Record (awarded to a singular song’s performer) and Song (awarded to the songwriter) of the Year categories, in a good way, felt like business as usual — despite having 8 nominees instead of 5 — in terms of which artists of color/songs would be honored. Ella Mai’s inescapable “Boo’d Up” was in the Best Song category. Cardi B’s “I Like It,” which had an international appeal rivaling “Despacito,” got a Record of the Year nod along with Post Malone’s “Rockstar” which features 21 Savage. Childish Gambino’s callout of anti-Blackness, “This Is America” appears in both categories. As does Drake’s “God’s Plan” and the official song of Black Panther, “All the Stars” by Kendrick Lamar and SZA.
However, the Album of the Year was full of pleasant surprises. First of all, it also expanded to make room for 8 nominees like the rest of the Big 4. I fully expected to see Drake’s Scorpion in the running as he is a Grammy favorite. Cardi B’s Invasion of Privacy makes sense, too, given the huge year she’s had. Black Panther: The Album which was produced by Kendrick Lamar? Not so much. Don’t get me wrong, it’s a really good album. But the Grammys ignore really good albums all the time.

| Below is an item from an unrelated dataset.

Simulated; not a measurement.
{"formula": "C16H28N6O18P4Zn2", "space_group": "P-1", "property": "Bader charges", "method": {"name": "r²SCAN+rVV10, with Bader's analysis of the density", "program": "our DFT code", "known_error": "In our tests on over 100 crystals, our DFT code's and VASP's mean charges of an element differed by 0.01 e in the median, and by about 0.3 e at most, in perchlorates, where our DFT code's match a calculation with all the electrons."}, "notes": ["Sites are numbered by element in the order of the structure's list, and are given only where an element's atoms differ by 0.05 e or more.", "A Bader charge is not an oxidation state: in a salt it's usually smaller, and in an alloy it also counts how the atoms share the space.", "Our own script averages the atoms' charges, and gives any maximum of the density on a bond between two like atoms of a non-metal or metalloid to those atoms.", "The remaining notes are on the crystal's structure and ground state.", "The gap in r²SCAN+rVV10 is typically 20 to 30% too narrow, by our tests."], "structure": {"cell": {"a": 8.77, "b": 8.834, "c": 10.054, "alpha": 76.34, "beta": 71.02, "gamma": 68.49}, "sites": [["N", "2i", 0.0154, 0.1534, 0.2109], ["N", "2i", 0.1527, 0.0541, 0.0133], ["N", "2i", 0.447, 0.4946, 0.1501], ["H", "2i", 0.0345, 0.5916, 0.8675], ["H", "2i", 0.0272, 0.7671, 0.5983], ["H", "2i", 0.0394, 0.9662, 0.5874], ["H", "2i", 0.1104, 0.8934, 0.2098], ["H", "2i", 0.1388, 0.2804, 0.8733], ["H", "2i", 0.2196, 0.9658, 0.941], ["H", "2i", 0.2485, 0.5907, 0.0499], ["H", "2i", 0.2709, 0.3898, 0.1455], ["H", "2i", 0.3488, 0.5218, 0.6319], ["H", "2i", 0.3738, 0.389, 0.8776], ["H", "2i", 0.3842, 1.0167, 0.3607], ["H", "2i", 0.3747, 0.5469, 0.2435], ["H", "2i", 0.4619, 0.7229, 0.0359], ["H", "2i", 0.4686, 0.6193, 0.8248], ["Zn", "2i", 0.2854, 0.2586, 0.5373], ["C", "2i", 0.0229, 0.285, 0.1062], ["C", "2i", 0.0233, 0.4814, 0.4233], ["C", "2i", 0.0734, 0.8404, 0.6394], ["C", "2i", 0.095, 0.0152, 0.1518], ["C", "2i", 0.1089, 0.222, 0.9813], ["C", "2i", 0.2671, 0.7705, 0.6141], ["C", "2i", 0.3391, 0.4713, 0.074], ["C", "2i", 0.4505, 0.3981, 0.9397], ["P", "2i", 0.3407, 0.8951, 0.6903], ["P", "2i", 0.3624, 0.764, 0.4215], ["O", "2i", 0.0764, 0.4345, 0.6512], ["O", "2i", 0.1581, 0.3663, 0.3855], ["O", "2i", 0.2298, 0.073, 0.6675], ["O", "2i", 0.2772, 0.678, 0.3704], ["O", "2i", 0.3146, 0.8263, 0.847], ["O", "2i", 0.3192, 0.9481, 0.3502], ["O", "2i", 0.3153, 0.61, 0.6895], ["O", "2i", 0.4463, 0.3173, 0.6], ["O", "2i", 0.4702, 0.1323, 0.3826]], "relaxed_in": "r²SCAN+rVV10", "starting_structure": "a measured one from the Crystallography Open Database"}, "values": {"mean_charges_e": {"N": -1.28, "H": 0.28, "Zn": 1.42, "C": 0.5, "P": 3.63, "O": -1.42}, "charges_of_unlike_sites_e": {"N1": -1.33, "N2": -1.38, "N3": -1.13, "H1": 0.15, "H2": 0.1, "H3": 0.08, "H4": 0.2, "H5": 0.16, "H6": 0.58, "H7": 0.07, "H8": 0.12, "H9": 0.63, "H10": 0.09, "H11": 0.67, "H12": 0.53, "H13": 0.08, "H14": 0.51, "C1": 0.39, "C2": 1.74, "C3": 0.34, "C4": 1.12, "C5": 0.4, "C6": -0.6, "C7": 0.28, "C8": 0.29, "O1": -1.25, "O2": -1.25, "O3": -1.52, "O4": -1.53, "O5": -1.53, "O6": -1.48, "O7": -1.18, "O8": -1.52, "O9": -1.53}, "mean_basin_volumes_Å3": {"N": 11.6, "H": 4.4, "Zn": 10.0, "C": 8.4, "P": 3.5, "O": 16.3}}, "ground_state": {"method": "r²SCAN+rVV10", "program": "our DFT code", "energy_above_hull_meV_per_atom": 198, "magnetic_order": "none"}, "notes_on_the_results": {"notes": ["The basins leave out 4% of the cell, where the density is under 0.001 electrons per bohr³."]}, "run_times": {"this_property": ["Our DFT code, r²SCAN+rVV10 single point with Bader charges (74 atoms, 80 k-points): 54 s on 16 vCPUs (AMD EPYC)."]}}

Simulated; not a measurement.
{"formula": "MgNH", "space_group": "P6/m", "property": "electric field gradients and quadrupole couplings", "method": {"name": "r²SCAN", "program": "dft", "known_error": "In our tests on 74 crystals, 83 quadrupole couplings of various elements lay typically 10% from the measured ones, and within 25% four times in five, though small ones can be far off."}, "notes": ["The gradients are for atoms at rest. Vzz is the tensor's principal value of largest size. A coupling is the size of eQVzz/h, for the isotope's tabulated quadrupole moment Q (Stone, IAEA, INDC(NDS)-0833, 2021). A site's number counts its element's sites in the structure's order.", "Our tests had no ²H, and no ¹⁴N in a molecule. Where water or a CH₃, NH₃ or NH₄ group turns, a measured coupling is an average, and can be far smaller.", "The remaining notes are on the crystal's structure and ground state.", "A real form can lie above another if it is made at high pressure or temperature. DFT can also misrank two forms, as r²SCAN puts rutile above anatase, and hcp Co above bcc.", "The gap in r²SCAN is typically 20 to 30% too narrow, by our tests."], "caution": "The crystal's structure or ground state is in some doubt; see the notes after the results.", "structure": {"cell": {"a": 11.551, "c": 3.683}, "sites": [["Mg", "6j", 0.0709, 0.4269, 0], ["Mg", "6k", 0.1342, 0.7181, 0.5], ["N", "6j", 0.1376, 0.632, 0], ["N", "6k", 0.0756, 0.3459, 0.5], ["H", "6j", 0.2377, 0.6649, 0], ["H", "6k", 0.0571, 0.2493, 0.5]], "relaxed_in": "r²SCAN", "starting_structure": "a measured one from the Crystallography Open Database"}, "values": {"sites": {"Mg1": {"Vzz_1e21_V_per_m2": 2.92, "asymmetry": 0.15, "isotope": "25Mg", "quadrupole_coupling_size_MHz": 14.0, "highest_NQR_line_MHz": 4.19}, "Mg2": {"Vzz_1e21_V_per_m2": 2.17, "asymmetry": 0.19, "isotope": "25Mg", "quadrupole_coupling_size_MHz": 10.5, "highest_NQR_line_MHz": 3.12}, "N1": {"Vzz_1e21_V_per_m2": 6.04, "asymmetry": 0.01, "Vzz_axis": "at right angles to c (towards a neighbouring H)", "isotope": "14N", "quadrupole_coupling_size_MHz": 2.99, "highest_NQR_line_MHz": 2.25}, "N2": {"Vzz_1e21_V_per_m2": 6.11, "asymmetry": 0.07, "Vzz_axis": "at right angles to c (towards a neighbouring H)", "isotope": "14N", "quadrupole_coupling_size_MHz": 3.02, "highest_NQR_line_MHz": 2.32}, "H1": {"Vzz_1e21_V_per_m2": 3.95, "asymmetry": 0.02, "isotope": "2H", "quadrupole_coupling_size_MHz": 0.273, "highest_NQR_line_MHz": 0.206}, "H2": {"Vzz_1e21_V_per_m2": 3.79, "asymmetry": 0.05, "isotope": "2H", "quadrupole_coupling_size_MHz": 0.262, "highest_NQR_line_MHz": 0.2}}}, "ground_state": {"method": "r²SCAN", "program": "dft", "energy_above_hull_meV_per_atom": 6, "magnetic_order": "none"}, "notes_on_the_results": {"notes": ["By Löwdin's projections, N1's p orbital along the axis of Vzz holds 1.39 electrons, and the two across it 1.78 each on average; N2's p orbital along the axis of Vzz holds 1.39 electrons, and the two across it 1.77 each on average. These counts move charge from anions to cations, so they compare only between sites with like neighbours, and to about 0.03 electron. In our tests such counts followed large changes of a gradient, but not always those of about 10%.", "The remaining notes are on the crystal's structure and ground state.", "The crystal lies 6 meV per atom above another structure of this formula, one from our own calculations in space group Pnma."]}, "run_times": {"this_property": ["r²SCAN single point with electric field gradients (36 atoms, 160 k-points): 9 s on 16 vCPUs (AMD EPYC).", "r²SCAN single point (36 atoms, 160 k-points): 14 s on 16 vCPUs (AMD EPYC).", "Together these used 6.1 vCPU-minutes."]}}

I don’t even know if Black Panther will get the Oscar nod it deserves, so its soundtrack showing up in the running for music’s highest honor is a little disorienting. I was also shook that the Recording Academy did right by Janelle Monae in honoring Dirty Computer, which both slapped and amplified the voices of queer and other marginalized peoples. She deserves every award as far as I’m concerned.
I know I should be happy about this inclusive group of nominees, but, again, I’m not holding my breath for any of them to win outside of their genre categories. The Recording Academy has a habit of dangling those glistening, golden gramophones — especially for the honor of one of their Big 4 general categories — right over the heads of artists of color, only to bestow the winning honor upon someone white. Let us never forget that Beyoncé, who has made at least two of the most groundbreaking bodies of work of our generation (her 2013 self-titled album and 2016’s Lemonade), still doesn’t have an Album of the Year win. This is an unforgivable sin. In fact the last Black artist to win Album of the Year was Ray Charles, who won posthumously in 2005. Bruno Mars took it home earlier this year, making him the first person of color in 13 years to do so. Please excuse me for having some trust issues heading into 2019.